The left-hander typically bats up the order in his county’s four-day side, with Gareth Roderick keeping wicket, but is behind the stumps in the 50-over team and was handed the gloves in all formats during the recent Lions trip. That tour, as well as working with England’s wicketkeeping coach Bruce French while on a spin camp in Mumbai before Christmas, has seemingly done plenty to broaden his horizons.
Bracey says: “The Lions tour was a big step forward. The instruction was very simple: learn how to win in Australia. We didn’t lose a game and to beat the ‘A’ side at the MCG, a first for the Lions, was massive looking ahead to the next Ashes tour. You really got the feeling of being in an international set-up
“I was thinking I was there as a batsman and backup keeper, so to keep in all but one of the games was brilliant for me. Where’s my in? I feel I have the potential to play as a batsman or a keeper, but how that’s perceived I don’t know.”
Bracey cites three fellow southpaws as his idols: Kumar Sangakkara, for combining the gloves with big runs, and two openers in Alastair Cook and Graeme Smith for the way “they stuck to simple game plans” and put run-making ahead of pure batsmanship.
His own numbers are encouraging here, averaging in the mid-30s in first-class cricket and 60 after a first season in the Royal London Cup. What stands out is an ability to adapt his tempo according to the format, the situation and role he is performing.
In a somewhat depressing statistic for those of a certain age, Bracey was only six years old when Jack Russell hung up his tatty old gloves for Gloucestershire. He is still a huge admirer of Russell’s work, however, as well as the wicketkeeper who many deem to be his modern day equivalent.
Bracey says: “When I joined the Gloucestershire academy at 17, Jack did a few sessions and I always speak to him when we bump into each other these days. He loves chatting cricket and every time is a chance to get something out of it.
“Some of the footage of him standing up to the stumps has circulated on YouTube recently and it’s pretty outrageous to be honest – definitely something to aspire to.
“I did a week with Bruce French in India last year, standing up to the spinners in the nets and it’s very different to here, which was great. I also worked with Ben Foakes last year. People say he is the best in the country and you see why when you’re up close, how meticulous he is and so creative with his drills.”
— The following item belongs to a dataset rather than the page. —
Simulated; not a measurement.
{"material": "Cmcm BaZnOS(010) on Amm2 BaTiO₃(100)", "family": "junctions of semiconductors and insulators", "design": {"substrate": "BaTiO3 Amm2", "film": "BaZnOS", "fit": 1}, "method": "One abrupt interface between two stoichiometric slabs in vacuum, at 0 K, with the film strained to the substrate. Indices are on the axes of each space group's standard setting. Each crystal was relaxed beforehand in r²SCAN+rVV10 in VASP. The learned potential PET-MAD ranked its faces and endings, and with D3 chose the arrangement, and but for magnetic metals and some other magnets set the film's thinning and inner displacements and each slab's far face, which DFT holds as they are. r²SCAN+rVV10 in our DFT code (PAW, 480 eV, dipole correction) relaxed up to 6 Å on each side of the interface, and the same atoms of each slab alone, for up to three pairs of endings. The values are those of the pair with the highest work of separation less the cost of its two cuts, which is the potential's less what the bare slabs gain in DFT. Band edges are those of the unstrained bulk crystals in HSE06, plus any spin–orbit shift from r²SCAN in VASP, lined up by the atoms' potentials in each slab's middle, and followed to the interface along any field there.", "check_against_measurements": {"summary": "The valence offsets were compared with published measurements on 103 pairs, whatever face was measured, and the conduction offsets on 40, many of them derived from measured gaps. They were 0.91 and 0.93 eV off (root mean square). Half of the valence offsets were within 0.38 eV, but 19 missed by over 1 eV, and the worst by 3.9 eV. Sorted afterwards, those with a face that is said to be made neutral by a partly filled plane, or with a warning of a field, did no better than predicting no change, and those with a gap of over 6 eV were about 1.2 eV off. The work and the dipole are unchecked. About a fifth of the library was added after this comparison: most of its magnets, ordered alloys and semimetals, every crystal of over 24 atoms, and those with Pr, Nd or a noble gas.", "properties": {"valence offset": {"bar": "missed, with a mean error in a change of 0.92 eV, against a bar of 0.35 and 1.76 for predicting no change", "least_change_taken_as_resolved": "0.95 eV"}, "conduction offset": {"bar": "missed, with a mean error in a change of 0.70 eV, against a bar of 0.35 and 1.42 for predicting no change", "least_change_taken_as_resolved": "0.95 eV"}}}, "known_limit": "Our DFT code often warns that a k-mesh, which is shifted off Γ, lacks the crystal's symmetry. For 107 bulk crystals with that warning, the HSE06 gaps were within 0.1 eV of VASP's. Its effect on the slabs is untested.", "warnings": ["Nothing tests how far the two crystals would react in time, or whether this interface could be grown. Other faces, endings or oxygen contents can give very different values."], "caution": "Some of these results are doubtful; see the notes after them.", "substrate": {"formula": "BaTiO3", "space_group": "Amm2", "lattice_lengths_A": [3.972, 5.668, 5.683], "face": "(100)", "cells_in_the_ending": 1, "outer_planes_before_relaxing": "TiO₂, BaO at 2.0 Å", "on_the_relaxed_bare_face": "each element's outermost atom lies at a depth of 0.0 Å for O, 0.1 Å for Ti and 1.9 Å for Ba", "hse06_gap_eV": 3.52, "r2scan_rvv10_gap_without_spin_orbit_coupling_eV": 2.44, "spin_orbit_coupling_included": true, "bare_ionisation_energy_eV": 7.51, "bare_electron_affinity_eV": 3.99}, "film": {"formula": "BaZnOS", "space_group": "Cmcm", "lattice_lengths_A": [3.932, 12.838, 6.094], "face": "(010)", "cells_in_the_ending": 1, "outer_planes_before_relaxing": "S, BaZn at 1.2 Å, O₂ at 2.5 Å", "on_the_relaxed_bare_face": "each element's outermost atom lies at a depth of 0.0 Å for S, 1.1 Å for Zn, 1.2 Å for Ba and 2.4 Å for O", "note": "The lattice lengths are the unstrained crystal's, and the bare levels the strained film's.", "hse06_gap_eV": 3.38, "r2scan_rvv10_gap_without_spin_orbit_coupling_eV": 2.62, "spin_orbit_coupling_included": true, "bare_ionisation_energy_eV": 6.26, "bare_electron_affinity_eV": 2.88}, "fit": "2 cells of BaZnOS(010) on 3 of BaTiO₃(100), with [100] along [011], in 48.3 Å² and 123 atoms; the film is strained by +2.1% and −1.2% in the plane and −0.6% along its normal", "values": {"valence_offset_eV": 0.86, "conduction_offset_eV": 0.73, "work_of_separation_J_per_m2": 0.62, "shortest_distance_across_A": 2.6, "interface_dipole_eV": -0.38, "alignment": "staggered (type II), with the lower conduction edge in BaTiO₃ and the higher valence edge in BaZnOS"}, "standard_errors": {}, "definitions": {"valence_offset_eV": "The film's valence edge less the substrate's.", "conduction_offset_eV": "The film's conduction edge less the substrate's.", "work_of_separation_J_per_m2": "The energy to part the interface into two relaxed slabs, with the film still strained.", "shortest_distance_across_A": "The shortest distance between an atom of the substrate and one of the film.", "interface_dipole_eV": "How far joining raises the film's levels against the substrate's, from where a common vacuum level puts them."}, "search": ["the learned potential PET-MAD, with D3's dispersion, relaxed 32 placings of 2 pairs of endings, and has a work of separation of 0.68 J/m² for this one", "BaTiO₃ ends, before relaxing and in one cell of its face, in TiO₂, BaO at 2.0 Å", "BaZnOS ends, before relaxing and in one cell of its face, in S, BaZn at 1.2 Å, O₂ at 2.5 Å"], "other_endings": ["in the same DFT with BaTiO₃ ending in BaO, TiO₂ at 2.0 Å, which ranks 0.36 J/m² behind: valence offset −1.73 eV, conduction offset −1.87 eV, dipole +0.61 eV and work of separation 0.26 J/m², with a bare ionisation energy of 3.91 eV for BaTiO₃ and S–O nearest across (its joined cell's furthest atom, of O, moved 0.15 Å)"], "bonding": "shortest distance across 2.60 Å (S–Ti, the film's atom first); contacts within 1.17 times their covalent radii and 0.7 Å of both atoms' shortest: S–Ti 4.1 per nm² at 2.60–2.63 Å, Ba–O 2.1 per nm² at 2.91 Å, Ba–Ti 2.1 per nm² at 3.73 Å", "structure": {"cell_A": [[4.013, 0.0, 0.0], [0.032, 12.04, 0.0], [0.0, 0.0, 51.2]], "symbols": "Ba O Ti O O Ba O Ti O O Ba O Ti O O Ba O Ti O O Ba O Ti O O Ba O Ti O O Ba O Ti O O Ba O Ti O O Ba O Ti O O Ba O Ti O O Ba O Ti O O Ba O Ti O O Ba O Ti O O Ba O Ti O O Ba O Ti O O S Ba Zn O O Zn Ba S S Ba Zn O O Zn Ba S S Ba Zn O O Zn Ba S S Ba Zn O O Zn Ba S S Ba Zn O O Zn Ba S S Ba Zn O O Zn Ba S", "substrate_atoms": 75, "positions_from_the_learned_potential_A": [[0.04, 12.04, 6.78], [2.07, 2.06, 6.73], [1.98, 1.97, 8.62], [2.05, 0.07, 8.64], [0.07, 2.05, 8.64], [0.01, 0.0, 10.68], [2.07, 2.06, 10.67], [1.97, 1.97, 12.64], [2.06, 0.08, 12.64], [0.09, 2.06, 12.64], [0.01, 0.01, 14.62], [2.07, 2.06, 14.62], [1.97, 1.97, 16.61], [2.06, 0.08, 16.61], [0.09, 2.06, 16.61], [0.01, 0.01, 18.59], [2.07, 2.06, 18.59], [1.95, 1.99, 20.58], [2.06, 0.13, 20.58], [0.11, 2.09, 20.61], [0.0, 0.03, 22.54], [2.09, 2.13, 22.62], [1.96, 1.8, 24.52], [2.07, 0.02, 24.35], [0.17, 2.03, 24.61], [0.02, 4.01, 6.78], [2.08, 6.08, 6.73], [1.99, 5.99, 8.62], [2.06, 4.08, 8.64], [0.08, 6.06, 8.64], [0.02, 4.02, 10.68], [2.08, 6.08, 10.67], [1.98, 5.98, 12.64], [2.07, 4.09, 12.64], [0.1, 6.07, 12.64], [0.02, 4.02, 14.62], [2.08, 6.08, 14.62], [1.98, 5.98, 16.61], [2.07, 4.09, 16.61], [0.1, 6.07, 16.61], [0.02, 4.02, 18.59], [2.08, 6.08, 18.59], [1.97, 5.93, 20.6], [2.08, 4.09, 20.59], [0.12, 6.06, 20.6], [0.02, 4.03, 22.77], [2.1, 6.01, 22.59], [1.96, 6.06, 24.57], [2.13, 4.27, 24.94], [0.17, 6.18, 24.57], [0.03, 8.02, 6.78], [2.09, 10.09, 6.73], [2.01, 10.0, 8.62], [2.07, 8.1, 8.64], [0.09, 10.07, 8.64], [0.03, 8.03, 10.68], [2.09, 10.09, 10.67], [1.99, 9.99, 12.64], [2.08, 8.11, 12.64], [0.11, 10.08, 12.64], [0.03, 8.03, 14.62], [2.09, 10.09, 14.62], [1.99, 9.99, 16.61], [2.08, 8.11, 16.61], [0.11, 10.08, 16.61], [0.03, 8.03, 18.59], [2.09, 10.09, 18.59], [1.97, 9.96, 20.51], [2.08, 8.12, 20.57], [0.11, 10.09, 20.55], [0.03, 7.99, 22.58], [2.07, 10.12, 22.49], [1.96, 9.99, 24.31], [2.1, 8.21, 24.36], [0.15, 10.12, 24.67], [2.26, 10.13, 44.47], [2.25, 7.12, 43.3], [0.25, 10.13, 43.33], [0.25, 8.6, 42.04], [0.25, 11.66, 42.03], [0.24, 7.12, 40.74], [2.26, 10.14, 40.71], [2.25, 7.12, 39.57], [0.25, 10.13, 38.13], [0.24, 7.12, 37.01], [2.26, 10.13, 36.93], [2.26, 8.62, 35.67], [2.26, 11.64, 35.66], [2.25, 7.12, 34.39], [0.25, 10.13, 34.31], [0.24, 7.12, 33.19], [2.26, 10.13, 31.76], [2.25, 7.09, 30.63], [0.25, 10.12, 30.59], [0.23, 8.64, 29.3], [0.25, 11.58, 29.27], [0.24, 7.1, 28.05], [2.28, 10.13, 27.99], [2.24, 7.11, 26.97], [2.24, 4.11, 44.47], [2.24, 1.1, 43.3], [0.23, 4.11, 43.33], [0.23, 2.58, 42.04], [0.23, 5.64, 42.03], [0.23, 1.1, 40.74], [2.25, 4.12, 40.71], [2.23, 1.1, 39.57], [0.24, 4.11, 38.13], [0.23, 1.1, 37.01], [2.24, 4.11, 36.93], [2.24, 2.6, 35.67], [2.24, 5.62, 35.66], [2.23, 1.1, 34.39], [0.24, 4.11, 34.31], [0.23, 1.1, 33.19], [2.24, 4.12, 31.79], [2.24, 1.14, 30.64], [0.24, 4.11, 30.57], [0.23, 2.6, 29.35], [0.23, 5.57, 29.28], [0.24, 1.11, 28.08], [2.25, 4.13, 27.8], [2.24, 1.14, 27.02]], "relaxed_positions_A": [[0.04, 12.04, 6.78], [2.07, 2.06, 6.73], [1.98, 1.97, 8.62], [2.05, 0.07, 8.64], [0.07, 2.05, 8.64], [0.01, 0.0, 10.68], [2.07, 2.06, 10.67], [1.97, 1.97, 12.64], [2.06, 0.08, 12.64], [0.09, 2.06, 12.64], [0.01, 0.01, 14.62], [2.07, 2.06, 14.62], [1.97, 1.97, 16.61], [2.06, 0.08, 16.61], [0.09, 2.06, 16.61], [0.01, 0.01, 18.59], [2.07, 2.06, 18.59], [1.96, 1.99, 20.58], [2.06, 0.12, 20.58], [0.11, 2.08, 20.6], [0.0, 0.03, 22.55], [2.1, 2.13, 22.62], [1.96, 1.81, 24.53], [2.07, 0.03, 24.35], [0.17, 2.02, 24.59], [0.02, 4.01, 6.78], [2.08, 6.08, 6.73], [1.99, 5.99, 8.62], [2.06, 4.08, 8.64], [0.08, 6.06, 8.64], [0.02, 4.02, 10.68], [2.08, 6.08, 10.67], [1.98, 5.98, 12.64], [2.07, 4.09, 12.64], [0.1, 6.07, 12.64], [0.02, 4.02, 14.62], [2.08, 6.08, 14.62], [1.98, 5.98, 16.61], [2.07, 4.09, 16.61], [0.1, 6.07, 16.61], [0.02, 4.02, 18.59], [2.08, 6.08, 18.59], [1.97, 5.93, 20.61], [2.08, 4.09, 20.58], [0.12, 6.05, 20.59], [0.03, 4.03, 22.77], [2.1, 6.01, 22.6], [1.96, 6.06, 24.58], [2.13, 4.26, 24.94], [0.17, 6.16, 24.56], [0.03, 8.02, 6.78], [2.09, 10.09, 6.73], [2.01, 10.0, 8.62], [2.07, 8.1, 8.64], [0.09, 10.07, 8.64], [0.03, 8.03, 10.68], [2.09, 10.09, 10.67], [1.99, 9.99, 12.64], [2.08, 8.11, 12.64], [0.11, 10.08, 12.64], [0.03, 8.03, 14.62], [2.09, 10.09, 14.62], [1.99, 9.99, 16.61], [2.08, 8.11, 16.61], [0.11, 10.08, 16.61], [0.03, 8.03, 18.59], [2.09, 10.09, 18.59], [1.97, 9.97, 20.52], [2.08, 8.12, 20.57], [0.11, 10.08, 20.55], [0.03, 7.99, 22.58], [2.06, 10.12, 22.49], [1.96, 9.99, 24.31], [2.11, 8.21, 24.35], [0.14, 10.12, 24.67], [2.25, 10.14, 44.5], [2.25, 7.12, 43.33], [0.24, 10.13, 43.36], [0.24, 8.6, 42.07], [0.24, 11.66, 42.06], [0.24, 7.12, 40.77], [2.26, 10.14, 40.74], [2.24, 7.13, 39.6], [0.25, 10.14, 38.15], [0.24, 7.12, 37.04], [2.25, 10.13, 36.96], [2.25, 8.63, 35.69], [2.25, 11.64, 35.68], [2.24, 7.12, 34.42], [0.25, 10.13, 34.33], [0.24, 7.13, 33.22], [2.25, 10.13, 31.77], [2.24, 7.08, 30.65], [0.25, 10.12, 30.61], [0.23, 8.65, 29.3], [0.25, 11.58, 29.28], [0.23, 7.1, 28.06], [2.27, 10.13, 28.02], [2.23, 7.1, 26.97], [2.23, 4.12, 44.5], [2.23, 1.1, 43.33], [0.23, 4.11, 43.36], [0.22, 2.58, 42.07], [0.23, 5.64, 42.06], [0.22, 1.1, 40.77], [2.24, 4.12, 40.74], [2.23, 1.11, 39.6], [0.23, 4.12, 38.15], [0.22, 1.1, 37.04], [2.24, 4.11, 36.96], [2.23, 2.61, 35.69], [2.24, 5.62, 35.68], [2.23, 1.1, 34.42], [0.23, 4.11, 34.33], [0.22, 1.11, 33.22], [2.24, 4.12, 31.8], [2.23, 1.14, 30.67], [0.23, 4.11, 30.59], [0.23, 2.61, 29.36], [0.23, 5.58, 29.31], [0.23, 1.12, 28.09], [2.25, 4.12, 27.85], [2.23, 1.14, 27.02]], "largest_force_eV_per_A": 0.01}, "notes_on_the_results": {"warnings": ["The crystals have begun to react or mix, and the values include that. These atoms have lost at least half of their shortest bonds to their own crystal, and are bonded to the other: 1 O of BaTiO₃ (from Ti to Ba)."]}, "run_times": ["structure search with the learned potential PET-MAD and D3 (123 atoms): 231 s on 16 vCPUs (Intel Xeon).", "r²SCAN+rVV10 potentials and edges of a bulk crystal in our DFT code, 2 runs (5 to 8 atoms): 7 to 17 s each on 16 vCPUs (Intel Xeon).", "HSE06 band edges of a bulk crystal in our DFT code, 2 runs (5 to 8 atoms): 10 to 19 s each on 16 vCPUs (AMD EPYC, Intel Xeon).", "r²SCAN+rVV10 relaxation of a slab in our DFT code, 5 runs (48 to 123 atoms): 67 to 626 s each on 16 vCPUs (Intel Xeon).", "r²SCAN+rVV10 single point of a slab in our DFT code, 5 runs (48 to 123 atoms): 22 to 148 s each on 16 vCPUs (Intel Xeon)."]}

As one of five wicketkeepers in the training squad, yet withonly five Test caps to date, Foakes highlights the competition Bracey faces to earn his first cap.
But having won his first academy contract in 2015 off the back of a last-minute second XI call-up that saw him turn a score of 43 for five into 370 all out through a calm 98, he is, like all good glovemen, ready to pounce.
“It’s still mad to think I am in an England training squad. Every step you take towards a national call-up feels substantial,” Bracey adds. “Whether it’s this year, next year or in five years’ time, hopefully I can take the final one.”